Long‐term rice–crayfish farming aggravates soil gleying and induced changes of soil iron morphology

Abstract

AbstractThe integrated rice–crayfish (RC) farming has become popular in rice‐growing areas in China. In order to raise crayfish in paddy, the RC system requires large amounts of feed and flooding of fields, and changes in the use and management of paddy may have an impact on soil properties. This study investigated the effects of feed placement and long‐term flooding on soil profile structure, organic carbon, total nitrogen, total phosphorus, total potassium, redox status and iron oxides during RC farming. A series of paddy soil profiles from rice–crayfish paddies were sampled. Samples from adjacent paddies with rice monoculture (RM) were used for comparison. Soil samples from each paddy field were collected vertically every 20 cm from surface to a depth of 1 m. Our research indicated that the thicknesses of the gley horizons and concentrations of total nitrogen, total phosphorus, total potassium, soil organic carbon, total amount of reductive mater, active reducing matter, ferrous iron, divalent manganese, oxalate‐extractable iron (Feo), and pyrophosphate‐extractable iron (Fep) increased with the duration of RC farming.
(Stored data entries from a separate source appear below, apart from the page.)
Computed values

crystal; space group; system; functional; remark; result
Ba2Ga6O11; Pnnm; Si_Ga, Wyckoff position 8h (0.11, 0.29, 0.21), at the chemical potential limit most favourable to the defect; r2SCAN with HSE06 band edges; -; "defect formation energy at the valence band maximum (q = +1) -3.04 eV; defect formation energy at the valence band maximum (q = 0) 1.47 eV"
Cu2CdGeTe3S; Cm; In_Cd, in the growth limit that most favours this defect; r2SCAN+rVV10 with HSE06 band edges; -; "defect formation energy at the valence band maximum (q = +1) -0.07 eV; defect formation energy at the valence band maximum (q = 0) 0.67 eV; defect formation energy at the valence band maximum (q = -1) 2.04 eV"
TlLuTe2; R-3m; Te vacancy, in the growth that favours it most; r2SCAN+rVV10 with HSE06 band edges; further charges may be stable; "defect formation energy at the valence band maximum (q = +2) 2.22 eV; defect formation energy at the valence band maximum (q = +1) 2.23 eV; defect formation energy at the valence band maximum (q = 0) 2.50 eV"
La3Mo4O16F; P-1; Dy_La, Wyckoff 2i, x = 0.22, y = 0.72, z = 0.38, growth conditions giving the defect its lowest formation energy; r2SCAN with HSE06 band edges; -; defect formation energy at the valence band maximum (q = 0) 0.35 eV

Calculated properties

## beta-Si3N4 (P63/m), Al on Si's site next to Si on N's site, charge +2, C1 symmetry
r2SCAN results
mean distance from Al to 2 N neighbours (for the defect's Al): 1.804 Å
net spin moment: 0 μB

Simulation summary

Formula  Symmetry  Functional  Remark  Result
BaCa2S3  Immm  BLYP  -  atomic volume 29.1 Å³ per atom
CoPd3Si8  Pm-3m  SevenNet-0 (machine-learned potential)  without LO-TO splitting  ω_max(Γ) 363 cm⁻¹
YH2S2Cl  P2_1/m  DFT (LDA)  doubtful: it includes the strain energy of another functional's geometry  formation energy from the elements -1.33 eV atom⁻¹
K3Bi3TeS2Se3  Cm  DD-r2SCANH  -  theoretical VBM–CBM gap 2.03 eV
SrAgZn2Sn  Imm2  DFT-r2SCAN  -  electron-phonon coupling constant λ 0.631; electronic MFP λe (T = 300 K) 5.651 nm
ordered Mo0.75W0.25O3  P4  DFT-r2SCAN  doubtful: the cell and its end members may not have kept one structure  WO3–MoO3 mixing energy (P4/ncc endmembers as reference) 2.960 meV/atom
RbKLaYO4  P2/m  HSE06+BSE  -  n_BSE(589 nm) 1.997
LaCuAgGe2  I-4m2  r2SCAN+rVV10  -  formation energy from the elements -0.54 eV atom⁻¹
ordered In0.6Al0.4P0.4As0.6  Imm2  DFT-PBEsol  -  minimum optical phonon frequency ω_min at the Γ point (imaginary modes negative) 44.31 cm⁻¹
Ti-Nb-Mo-Zn compound TiNbMoZn  P4mm  DFT-HSE06  -  bulk modulus 160 GPa
ordered NaIn0.5Ga0.5Se2  I-42m  PET-MAD-S 1.6 (machine-learned potential)  -  bulk modulus 34 GPa
ZrSn2S5Se  P3m1  r2SCAN+rVV10  -  atomic volume 23.5 Å³ per atom
SrTlClBr2  P2_1/m  vdW-DF3-opt1  -  harmonic mean of the directional hole effective masses 1.758 mₑ
Hf4Nb4AlIn  Cmmm  DFT-PBEsol  -  atomic volume 19.2 Å³ per atom
Mo-Co compound Mo2Co  I4/mcm  DFT-r2SCAN  -  DOS within ~0.2 eV of EF 1.020 states/eV per atom; directionally averaged bare plasma frequency 4.020 eV; ab-plane unscreened plasma frequency 3.827 eV; c-axis unscreened plasma energy 4.380 eV; bulk resistivity × MFP, directional mean 9.191 10⁻¹⁶ Ω m²; (ρλ)_ab 10.07 10⁻¹⁶ Ω m²
BaLa2Co  R3m  DFT-r2SCAN  -  formation energy from the elements 0.05 eV atom⁻¹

Conversely, Eh, and dithionite‐extractable iron (Fed) content significantly decreased with time. In comparison with RM, the longer RC system lasts, the more severe gleying of the surface soil occurs, and the depth of gley extends downwards in the soil profile. Particularly thickened gleization layer, high content of organic nutrients, presence of reducing substances, low Eh value, and changes of soil iron minerals which affect soil fertility can predictably worse the function of the rice paddy environment and ecosystems.